Gerald Casel is Assistant Professor of Dance at University of California, Santa Cruz where he teaches in the Theater Arts Department. Last year he was a faculty member at California State University, Long Beach where he taught Modern Technique, Pedagogy, Composition, Senior Seminar and created choreography for the Department of Dance. He was Visiting Assistant Professor of Dance at University of Wisconsin-Milwaukee 2011-2012 where he also continues to teach in the low-residency MFA program since 2008. In 2010-2011 he was a Professor of Contemporary Dance at Palucca Hochschule für Tanz Dresden and from 2005-2010 he was on faculty at NYU Tisch School of the Arts where he received the David Payne-Carter Award for Teaching Excellence.
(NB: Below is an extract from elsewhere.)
Formula	Case	Theory	Remark	Result
amorphous InGaZnO4 of low density (5.53 g/cm³)	Zn atom (bonded to 4 O; 2.68 Å from the defect) at interstitial H (charge -1; as a hydroxyl; nearest metals Zn at 2.4 Å, Zn at 2.5 Å, Zn at 2.7 Å, In at 3.2 Å and Ga at 3.3 Å)	LAK on r2SCAN geometries	such values missed their lab check; a learned potential made the glass; it may ionize in a larger cell; metals trap two of the electrons, and in HSE06 such forms are almost never as stable as charge +1; includes a lasting rearrangement of the glass	C_Q(⁶⁷Zn) -12.2 MHz
the first transition state in the aqueous cleavage of the Si-O bond of Si(OSiH3)2(CH3)-OSiH3 (a cluster model of a low-k organosilicate) by HF with acetic acid	3 further explicit waters, etchant at 1 mol/L, its parts already together, associative path; at this point: Si-F forms and 2 H transfers	ωB97M-V/SMD//B3LYP-D4	-	Wiberg bond index of the Si–O bond to the leaving group 0.61; IAO-derived charge of the silicon center 1.79 e; IAO charge on the leaving O -1.01 e; Wiberg bond order (WBO) of the forming silicon–fluorine bond 0.18
decomposition of adsorbed CCN to adsorbed CN and adsorbed atomic carbon over the Ni-terminated (100) surface of δ-Ni2Si (lattice constants b < a < c)	-	RPBE//rev-vdW-DF2	-	ETS − EIS, with the adsorbed reactant as initial state 1.14 eV
the product complex of the gas-phase ligand exchange IrF6 + SiH2Cl2 → IrHF5 + SiHCl2F	quartet	r2SCAN-D4//ωB97X-D3(BJ)	not checked against measurements; strong spin-orbit coupling is left out	enthalpy minus the summed enthalpies of the isolated reactants, all at 298 K -146.1 kJ/mol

He is a frequent guest teacher for Sasha Waltz and Guests in Berlin as well as at ODC in San Francisco.

Class Description

An experiential laboratory for movement, this course provides strategies for dancers to expand their range and ease of motion to reveal their truest movement potential. Dancers will be encouraged to explore stability and freedom in their bodies by modulating use between the muscular and skeletal systems as they move on and off-balance. Consciously shaping the body’s intuition, students will be urged to seek and acknowledge their habitual patterns – transforming them into dancing that is articulate, expressive and charged with intention.
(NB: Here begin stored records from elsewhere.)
Computed values

formula; functional; remark; result
the reaction AlHF2* → AlF2* + H* on Ru(0001); harmonic transition-state theory on optB88-vdW//rev-vdW-DF2; the same calculation in rev-vdW-DF2 missed its lab check on barriers; "200 °C forward rate constant, log10(k/s⁻¹) 13.0; 300 °C forward rate constant, log10(k/s⁻¹) 13.1; 400 °C forward rate constant, log10(k/s⁻¹) 13.1; log10(k_rev/s⁻¹) at 300 °C, per site at unit coverages 13.0; log10 γ at 300 °C, γ = reaction probability per gas-surface collision 0.0"
bond scission of adsorbed SiI3N(CH3)2 that gives N(CH3)2* and SiI3* on Si-terminated MoSi2(112) with the tetragonal crystal structure; harmonic transition-state theory on r2SCAN+rVV10//rev-vdW-DF2; "the same calculation in rev-vdW-DF2 missed its lab check on barriers; only an estimate, as no saddle converged; further bonds break past the saddle"; "200 °C forward rate constant, log10(k/s⁻¹) 5.2; 300 °C forward rate constant, log10(k/s⁻¹) 6.8; 400 °C forward rate constant, log10(k/s⁻¹) 7.8; log10(k_rev/s⁻¹) at 300 °C, per site at unit coverages -5.4; log10 γ at 300 °C, γ = reaction probability per gas-surface collision -2.4"
*BH2F → *BHF + *H over Mo(321); harmonic transition-state theory on rev-vdW-DF2; this method missed its lab check on barriers; "200 °C forward rate constant, log10(k/s⁻¹) 13.0; 300 °C forward rate constant, log10(k/s⁻¹) 13.1; 400 °C forward rate constant, log10(k/s⁻¹) 13.1; log10(k_rev/s⁻¹) at 300 °C, per site at unit coverages 7.7; log10 γ at 300 °C, γ = reaction probability per gas-surface collision 0.0"
dissociation of adsorbed CH3CCH2 into CH2CCH2* and H* on Al-terminated θ-CuAl2(001); harmonic transition-state theory on optB88-vdW//rev-vdW-DF2; the same calculation in rev-vdW-DF2 missed its lab check on barriers; "200 °C forward rate constant, log10(k/s⁻¹) -1.9; 300 °C forward rate constant, log10(k/s⁻¹) 0.7; 400 °C forward rate constant, log10(k/s⁻¹) 2.5; log10(k_rev/s⁻¹) at 300 °C, per site at unit coverages 3.6"
Ir(C2H4)F5* dissociation into IrF5* and C2H4* on Ir(111); harmonic transition-state theory on r2SCAN+rVV10//rev-vdW-DF2; "the same calculation in rev-vdW-DF2 missed its lab check on barriers; only an estimate, as no saddle converged"; "200 °C forward rate constant, log10(k/s⁻¹) -5.4; 300 °C forward rate constant, log10(k/s⁻¹) -1.7; 400 °C forward rate constant, log10(k/s⁻¹) 0.9; log10(k_rev/s⁻¹) at 300 °C, per site at unit coverages -5.4"
the reaction CH2CHCCH2* → CH2CHCCH* + H* on Rh(211); harmonic transition-state theory on optB88-vdW//rev-vdW-DF2; the same calculation in rev-vdW-DF2 missed its lab check on barriers; "200 °C forward rate constant, log10(k/s⁻¹) 9.2; 300 °C forward rate constant, log10(k/s⁻¹) 9.9; 400 °C forward rate constant, log10(k/s⁻¹) 10.4; log10(k_rev/s⁻¹) at 300 °C, per site at unit coverages 5.4"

The class addresses anatomical principles that are essential to any movement practice (i.e., imagery and use of muscles and bones, dynamic alignment, balance, strength and spatial clarity).
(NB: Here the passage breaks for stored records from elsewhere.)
Simulation summary

Ba1 Bi1 Zr1 (I4/mmm) by r2SCAN => E_form -0.62 eV atom⁻¹
F5 Th1 Tl1 (C2/m) by r2SCAN => atomic volume 16.9 Å^3/atom
α-cobalt iodide by r2SCAN+rVV10 => net magnetic moment μ 0.00 μ_B/atom
InAlP2 (Pna21) by DD-r2SCANH with spin-orbit coupling => calculated bandgap 2.69 eV [experimental value: Al0.5In0.5P (alloy, F-43m): smallest direct gap 2.69 eV (film, 5 K)]
Au5 Mg3 (Cmmm) by r2SCAN => exothermicity of the N₂ uptake reaction 1.57 eV per molecule, N₂ mass uptake (step 1) 1.2 %
Ga1 Lu1 O4 Zn1 (R3m) by r2SCAN => D_calc 7.42 g/cm³, energy above the convex hull of competing phases 40 meV atom⁻¹, cohesive energy per atom 5.44 eV atom⁻¹
Au1 Cu1 Hf6 (Pm3̄) by r2SCAN => calculated bandgap 0.00 eV
Gd4 N2 S1 Se2 (C2/m) by r2SCAN+rVV10 => E_form -2.13 eV atom⁻¹
Gd2 Ge1 O6 Zn1 (P2₁/c) by r2SCAN => E_form -2.79 eV atom⁻¹
Cl6 Cs3 Ga1 (F4̄3m) by r2SCAN => net magnetic moment μ 0.00 μ_B/atom
Ga1 Sc1 Ti1 (P6₃/mmc) by PBE => net magnetic moment μ 0.00 μ_B/atom
potassium hexafluorotantalate (P3̄1c) by r2SCAN => E_form -3.50 eV atom⁻¹
Cs2HgO2 (I4/mmm) by HSE06 => atomic volume 29.0 Å^3/atom [experimental value: volume 27.46 Å³/atom (diffraction)]
Hf5Tl (P-62m) by r2SCAN => E_form 0.03 eV atom⁻¹
Au1 S3 Ta1 (Cmcm) by r2SCAN => E_form -0.73 eV atom⁻¹
KTbO2 (R-3m) by r2SCAN => atomic volume 16.2 Å^3/atom
sodium hexafluorotantalate (Fm3̄m) by r2SCAN => D_calc 3.62 g/cm³, cohesive energy per atom 5.26 eV atom⁻¹
Ba3 I3 Sb1 (Pmma) by r2SCAN+rVV10 => atomic volume 48.7 Å^3/atom
As1 Mg1 Rb1 (P4/nmm) by PBE => D_calc 3.46 g/cm³, cohesive energy per atom 2.41 eV atom⁻¹
CsTlSrTe3 (Cmcm) by PBE => D_calc 5.00 g/cm³, energy above the convex hull of competing phases 43 meV atom⁻¹, cohesive energy per atom 2.86 eV atom⁻¹
I6 Tc1 V1 (Fdd2) by r2SCAN+rVV10 => maximum on-site magnetic moment 2.36 μ_B, magnetization 0.00 T, energy advantage of parallel spin alignment over the best alternative arrangement -153.9 meV per magnetic atom
gamma-cobalt orthosilicate, transition: Curie by r2SCAN+U fit to orders => paramagnetic Curie temperature θ_p by total-energy mapping of magnetic orders 59 K [experimental value: Co2SiO4 (orthorhombic, Pnma): Curie-Weiss temperature -65 K]
FeNbO4 (I41md) by r2SCAN+U => D_calc 5.28 g/cm³, energy above the convex hull of competing phases 31 meV atom⁻¹
Co3 Ga4 Ir5 Mn4 (P4̄3m) by r2SCAN => E_form -0.43 eV atom⁻¹
Al2 Li1 Na1 Se4 (Amm2) by HSEsol => E_form -1.17 eV atom⁻¹
As1 Rb3 Te4 (I4̄3m) by r2SCAN+rVV10 => atomic volume 40.5 Å^3/atom
Ga2 Mg1 Pd1 (Cmcm) by r2SCAN => D_calc 6.62 g/cm³, cohesive energy per atom 3.35 eV atom⁻¹, DOS at the Fermi level 0.28 per eV per atom
dipotassium oxide (R3̄m) by vdW-DF3-opt2 => exfoliation energy normalised by in-plane area 5.6 meV Å⁻²
AlB2-type chromium diboride by PBE => E_form -0.35 eV atom⁻¹ [experimental value: formation enthalpy -31 kcal/mol (C32, hexagonal)]
C1 N1 U1 (C2/m) by r2SCAN (remark: the magnetic order is undecided) => net magnetic moment μ 0.40 μ_B/atom
ZrCuGe (Pnma) by r2SCAN => atomic volume 16.1 Å^3/atom
GeTa2O6 (C2/c) by PBE => E_form -2.47 eV atom⁻¹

Class begins with a thorough warm up consisting of gentle floor-work progressing to standing exercises. Movement phrases that travel across, in and out of the floor investigate flow and energy while paying attention to the dancer’s awareness of time, energy, focus and their relationship to gravity.  Class culminates with a dance phrase that integrates mind and body, harmoniously moving with a sound understanding of one’s anatomy.